The collection was developed with the NYPL Labs, an interdisciplinary team within the library with the mission of positioning the Library’s collections for the digital age. The NYPL Digital Collections overall provide a great resource of research, educational, and reference material for designers and illustrators. Visitors to the Collections can search by keyword, scroll through recently uploaded items, or browse collections such as Fashion, Nature, For Designers, or Book Arts and Illustrations. For illustrators needing reference material for historic projects, for example, illustrations of 1930s era farm life, the search features and collections can be a tremendous aid. To select for public domain images within a collection, the user checks the “Show Only Public Domain” filter selection. This filters for only images the NYPL believes are out-of-copyright.
Above: When in a collection, be sure to select for only public domain images to view images the NYPL has flagged as available for reuse.
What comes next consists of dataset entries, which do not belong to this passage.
* clean TiN(100), full inhibitor layer of butylamine (bound by BuNH2 → C4H10N* + ½ H2), 1.78 nm² cell, 5.6 molecules per nm²: r2SCAN+rVV10 work function 2.85 eV
* the gas-phase dissociation SnF2(NH2)⁺ → SnF(NH2) + F⁺: ωB97M-V//ωB97X-D3(BJ) (remark: not checked against measurements; a structure keeps a stray imaginary mode) energy change on dissociation at 0 K 11.56 eV
* bare monoclinic HfO2(-111), reaction Hf* + 4 Hacac(g) → Hf vacancy holding 4 H + Hf(acac)4(g) at a top Hf atom (originally bonded to 6 O), 1.31 nm² cell: RPBE//r2SCAN+rVV10 (remark: r2SCAN+rVV10 missed its lab check on which materials etch) ΔE_rxn per atom removed (overall reaction) -0.85 eV
* Si(100)-(2×1), with one H on each dimer atom, Al atom (in C2H6Al; bonded to 2 C, and to Si of the surface) of reacted AlHMe2 (inserted into a surface Si-Si bond), coverage 0.85 per nm²: PBEsol ΔSCF on r2SCAN+rVV10 geometries (remark: its lab check passed, but had no case like this; its calibration, in a metal, may not carry over; other products may be lower) Al 2p3/2 binding energy (referenced to the vacuum level of the adsorbate-free surface, calibrated to one measured line) 77.54 eV
* acetic acid adsorbed on aminated monoclinic HfO2(001), with 3.8 bridging NH2 and 3.8 bridging OH per nm², coverage 0.95 per nm², reacted: split into C2H3O2 (on Hf) and H (on N), 1 O-H bond opened: rev-vdW-DF2//r2SCAN+rVV10 (remark: not checked against measurements; the surface is metastable, as it has a lower form; other products may be lower) energy change on reactive adsorption of the gas-phase molecule (negative if exothermic) -1.62 eV
* hydroxylated α-Al2O3(0001), with 15.3 bridging OH per nm², reaction O-AlMe2* + H2O → O-AlMe(OH)* + CH4 (co-reactant's ligand exchange; following O-H* + AlMe3 → O-AlMe2* + CH4; the grafted Al is bonded to one O and one OH of the surface), 1.37 nm² cell: RPBE//r2SCAN+rVV10 (remark: r2SCAN+rVV10 missed its lab check on barriers) surface reaction barrier from the adsorbed reactant, E_act 0.74 eV, TS energy vs. separated reactants 0.47 eV, activation energy of the reverse reaction starting from the adsorbed products 1.85 eV
* organosilicate glass (SiCOH) with CH2 as a quarter of its bridges (modelled as Si32C16O48H32), one HF molecule, at one cell's bottleneck, centred 2.26 Å from the nearest atom of the undisturbed glass, closest contact H to H 1.99 Å: r2SCAN+rVV10 (remark: the glass is a bond-switching model) hopping distance for the barrier crossing 3.2 Å, Δr_max of the glass atoms (initial to final state of the jump) 0.5 Å, single-jump E_a from the less stable side (coarser settings) 0.18 eV, energy barrier for that single jump from its lower-energy side at coarser settings 0.25 eV
* gas-phase dissociative ionization e⁻ + Hf(NMe2)2(OMe) → Hf(NMe2)2 + OCH3⁺ (rearranged) + 2 e⁻: B2GP-PLYP-D3(BJ)//ωB97X-D3(BJ) (remark: not checked against measurements) thermodynamic energy threshold E_thr at 0 K 12.17 eV
* bare W(110), reaction [C2H5O]* + HfCp2Me2 → Me* + [C2H5O]Hf(C5H5)2Me (HfCp2Me2 = bis(cyclopentadienyl)dimethylhafnium) at a full inhibitor layer of ethanol (bound by EtOH → C2H5O* + ½ H2; 6.7 per nm²), 1.48 nm² cell, gas at 10 Pa: transition-state theory on r2SCAN+rVV10 (remark: not checked against measurements; a higher saddle may lie on the way; an inhibitor lifts off the surface, over an unknown barrier; from a constrained structure, not a true saddle; includes a rearrangement of the surface; the separated products may be too high; the top may be a constrained point on the way into the layer; with estimated vibrations) log₁₀ of the net reaction rate per surface site (s⁻¹) at 150 °C, side reactions ignored -27.8, log₁₀ of the net reaction rate per surface site (s⁻¹) at 250 °C, side reactions ignored -23.2, log₁₀ of the net reaction rate per surface site (s⁻¹) at 350 °C, side reactions ignored -20.1
* alpha-cristobalite SiO2 (101) surface carrying 4.9 × 10¹⁴ single silanols/cm², band of the Si-O stretch of OH bonded to Hf and Si (mixed with the motion of the slab's own bonds; one mode per cell) at the reacting site before the step Hf-O-H* + HfCl4 → Hf-O-HfCl3* + HCl (earlier: HfCl4 binds at O-H and loses Cl as HCl, then H2O replaces the grafted group's Cl with OH, releasing HCl (three times)), 1.6 nm² cell: r2SCAN+rVV10 (remark: not checked against measurements) per-cell infrared absorption intensity for light polarized normal to the surface 24 km/mol
* CH3CCH surface species on a TaSi2(10-12) slab with silicon termination: rev-vdW-DF2 ΔZPE_ads 0.08 eV, Bader charge on the adsorbate (net) -1.55 e, work function change upon adsorption at one adsorbate per 1.53 nm² -0.29 eV, upper end of the adsorbate's harmonic vibrational spectrum 3002 cm-1
* gaseous RhF3, name: rhodium trifluoride: ωB97X-D3(BJ) Hirshfeld atomic charge of Rh 0.75 e, Hirshfeld charge per F atom -0.25 e, spin population (Hirshfeld) of the rhodium atom 1.50, min. Hirshfeld spin on one F atom 0.09, highest fluorine atomic spin population (Hirshfeld) 0.20
* a-InGaZnO4 cooled at a rate of 270 × 10¹² K/s, O atom (neighbours Ga at 1.86 Å (which has 4 O), In at 2.08 Å (5 O), Zn at 2.24 Å (6 O), In at 2.30 Å (4 O); 3.53 Å from the defect) at an O vacancy holding one H (charge -1; as H on metal; the missing O was bonded to 2 In, 1 Ga and 1 Zn; nearest metals In at 1.9 Å, Ga at 1.9 Å, Zn at 2.0 Å, In at 2.7 Å and Ga at 3.6 Å): r2SCAN (remark: not checked against measurements; a learned potential made the glass; it may ionize in a larger cell; metals trap two of the electrons, and in HSE06 such forms are almost never as stable as charge +1; without the cell's charged background, about 0.2 eV higher per unit of positive charge; with the core hole its sign may differ) initial-state O 1s core-level shift (CLS) from the mean O binding energy in the defect-free film 0.20 eV, initial-state O 1s core-level binding energy shift relative to the same atom in the defect-free structure -0.44 eV
* 4H-silicon carbide, O interstitial complexed with the O interstitial (O_i–O_i), 4H polytype, charge 0, Cs symmetry, atom: the defect's O with the shorter distance to its nearest C, with 1 C and 1 Si as neighbours: r2SCAN C–O–Si bond angle 101 degrees
* t-ZrO2 (110) slab in vacuum (P42/nmc, 6 cation layers), indexed on a 3.6 × 3.6 × 5.2 Å cell, at +3% biaxial strain, bare, held to its symmetry: r2SCAN+rVV10 (remark: not checked against measurements; keeps its phase only while its symmetry is held) d_1,2 (cation layers numbered from the surface, mean of both surfaces) 2.560 Å, d_2,3 (cation layers numbered from the surface, mean of both surfaces) 2.537 Å, d_3,4 (cation layers numbered from the surface, mean of both surfaces) 2.529 Å
* atomic Cl on CO-precovered Ir(111) (5.8 CO/nm²), 1.03 nm² cell: r2SCAN+rVV10//rev-vdW-DF2 (remark: the same calculation in rev-vdW-DF2 missed its lab check on clean surfaces) binding energy to the surface (negative if bound) -3.21 eV, adsorption energy relative to that on the clean surface (positive = destabilized) 0.19 eV
* gas-phase reaction of Ru(CO)3 with H2O giving the oxidative-addition product RuH(OH)(CO)3: transition-state theory with Eckart tunneling on PBE0-D3(BJ)//ωB97X-D3(BJ) (remark: the same calculation in ωB97M-V missed its lab check on rates; overstated, as the saddle lies below the reactants; may be far slower at low pressure) log₁₀[k_∞(100 °C)/(cm³ molec⁻¹ s⁻¹)] -13.4, log₁₀[k_∞(200 °C)/(cm³ molec⁻¹ s⁻¹)] -13.4, log₁₀[k_∞(300 °C)/(cm³ molec⁻¹ s⁻¹)] -13.4, log₁₀[k_∞(400 °C)/(cm³ molec⁻¹ s⁻¹)] -13.3
* Ta(CH3O)4 adsorbed on the nitrogen-terminated (10-11) face of epsilon-phase TaN: rev-vdW-DF2 shortest adsorbate-to-substrate Ta–N bond distance 2.18 Å, shortest Ta(adsorbate)–Ta(surface) bond length 2.78 Å, shortest adsorbate-to-substrate O–Ta bond distance 2.09 Å, max. Ta-O bond length (adsorbate) 2.19 Å, max. C-O bond length (adsorbate) 1.44 Å
* antipolar Pbca Hf0.5Zr0.5O2 co-doped with 12.5% Y and 6.25% Ge on the cation sublattice and charge-compensated by 3.12% vacancies on the O sublattice, stress-free, one quasi-random Hf13Zr13Y4Ge2O62 cell: r2SCAN+rVV10 average QTAIM atomic charge of Y 2.25 e, average QTAIM atomic charge of Hf 2.72 e, average QTAIM atomic charge of Zr 2.68 e, average QTAIM atomic charge of Ge 2.48 e, average QTAIM atomic charge of O -1.36 e
* W_Ni substitutional defect at the (110) twin boundary of MnP-type NiSi, 1.47 solute atoms per nm²: RPBE (remark: not checked against measurements) energy of segregation from the same kind of site in bulk NiSi to the most stable site (negative if bound) -0.40 eV
* amorphous InGaO_x (In/Ga = 1/2), O atom (bonded to 2 In and 1 Ga; 2.69 Å from the defect) at an O vacancy holding one H (charge +1; as H on metal; the missing O was bonded to 2 In and 1 Ga; nearest metals Ga at 1.9 Å, In at 2.2 Å, In at 2.4 Å, Ga at 3.0 Å and Ga at 3.4 Å): HSE06 on r2SCAN geometries (remark: such values missed their lab check; a learned potential made the glass) C_Q (e²qQ/h) of ¹⁷O 6.65 MHz
* gas-phase reaction MoOBr → MoBr + O: r2SCAN+rVV10//PBE0-D3(BJ) (remark: not checked against measurements) reaction enthalpy at 298 K 611.2 kJ/mol
* gas-phase ion-pair formation e⁻ + AlH2Ph → AlHPh⁺ + H⁻ + e⁻: CCSD(T)//ωB97X-D3(BJ) (remark: not checked against measurements) thermodynamic energy threshold E_thr at 0 K 9.40 eV
* cyclo[CH(CH2CH3)CH2CH2CH2CH2] adsorbed on Rh(111): optB88-vdW//rev-vdW-DF2 (remark: the same calculation in rev-vdW-DF2 missed its lab check) binding energy to the surface (negative if bound) -1.00 eV, E_f (vs. CH4(g), H2(g)) 3.65 eV
* polar orthorhombic (Pca21) Hf0.5Zr0.5O2 with Ba on 3.12% of the cation sites and compensating vacancies on 1.56% of the O sites, stress-free, one quasi-random Zr16Hf15BaO63 cell, uniform polarization reversal through the tetragonal structure: r2SCAN (remark: the same calculation in r2SCAN+rVV10 missed its lab check; real films switch at far lower fields) intrinsic switching field from the maximum slope of the energy path, forward 11.5 MV/cm, E_c (intrinsic, max. path slope, backward) 5.3 MV/cm
* titanium disilicide in No. 70, Rh diffusing by the vacancy mechanism, on Ti's site, paired with a vacancy of Ti, axes a < b < c: r2SCAN (remark: not checked against measurements) vacancy–solute binding energy, positive for attraction 0.46 eV
* NH3 on the (111) surface of molybdenum: detailed balance with unit sticking on rev-vdW-DF2 (remark: this method missed its lab check on binding energies) base-10 logarithm of the desorption rate constant in s⁻¹ at 200 °C 4.3, base-10 logarithm of the desorption rate constant in s⁻¹ at 300 °C 6.1, base-10 logarithm of the desorption rate constant in s⁻¹ at 400 °C 7.3
* ordered Ga0.125Al0.875N in No. 8, Ta interstitial (Ta_i), an ordered alloy, with the pure elements as reservoirs: rev-vdW-DF2 with HSE06 band edges (remark: a lower state may be missing; an unsure finite-size correction; not checked against measurements) defect formation energy with E_F halfway between the VBM and CBM 9.64 eV, defect charge state q (E_F at midgap) 3 e
* β-Ga2O3 in C2/m, C on O's site, threefold (two tetrahedral Ga neighbors) O site, charge +4, C relaxed off the site, like an interstitial beside a vacancy, no free-carrier scattering, 1e20 defects/cm³, averaged over directions: HSE06 (partly with r2SCAN force constants) + T-matrix and Boltzmann transport (remark: the same calculation in r2SCAN missed its lab check on dopants that give free carriers; the defect's scattering is probably a little low; rough, as an atom is too loosely held to be harmonic) LTC at 300 K with a 20 nm boundary MFP 3.85 W/m·K, LTC at 300 K with a 100 nm boundary MFP 5.11 W/m·K, LTC at 300 K with a 1000 nm boundary MFP 6.47 W/m·K
* CH3C(O)CHCCH2 surface species on a NiSi2(111) slab with silicon termination: optB88-vdW//rev-vdW-DF2 (remark: the same calculation in rev-vdW-DF2 missed its lab check on binding energies) harmonic-oscillator adsorption free energy at 10 Pa, 200 °C -1.23 eV, harmonic-oscillator adsorption free energy at 10 Pa, 300 °C -0.90 eV, harmonic-oscillator adsorption free energy at 10 Pa, 400 °C -0.58 eV
* aniline adsorbed on a free monolayer of h-BN, coverage 0.74 per nm², intact: r2SCAN+rVV10 (remark: not checked against measurements) ΔE_ads (negative means binding) -0.57 eV
* coincidence interface of Rh(111) with β-Si3N4(0001), matched at 25:3 surface cells, rotated by 30°, Si3N4 strained by 2% and 2%: r2SCAN (remark: this method missed its lab check; an idealized interface) W_adh 2.50 J/m²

While the newly added materials are described as “public domain” (items for which the coyright has expired or doesn't exist), the Library doesn’t commit to that legal designation. The Library legal team utilizes services such as reverse image searches and the Catalog of Copyright Entries to research the copyright status of items before release. However, because of changes in US copyright law, and the lack of provenance on many images (in particular photos), the NYPL demurs to definitively state the items are public domain. Instead, their blog post on the public domain additions clarifies that the legal team was unable to find copyrights to the items, and states that the Library is unable “to guarantee that we have not made a mistake in either the facts or the law.” The rights statement on the public domain images reads “We believe that this item has no known US copyright restrictions.” The statement also warns that the items may be additionally restricted: “The item may be subject to rights of privacy, rights of publicity and other restrictions.”
In celebration of the release, the Library is inviting the public to apply for a “Remix Residency.” The NYPL Labs is accepting proposals to reuse and remix from the collection to create “transformative, interesting, beautiful new uses of our digital collections.” As examples of such uses, they’ve provided links to sample NYPL public domain remixes, such as “Navigating the Green Book,” an exploration of travel guides that showed restaurants, hotels, and other establishments open to African Americans during the age of segregation. NYPL Labs is accepting proposals through the end of February. Recipients of the residency will receive a $2,000 stipend, consultation with the Lab’s staff and curators, and workspace in the NYPL research rooms.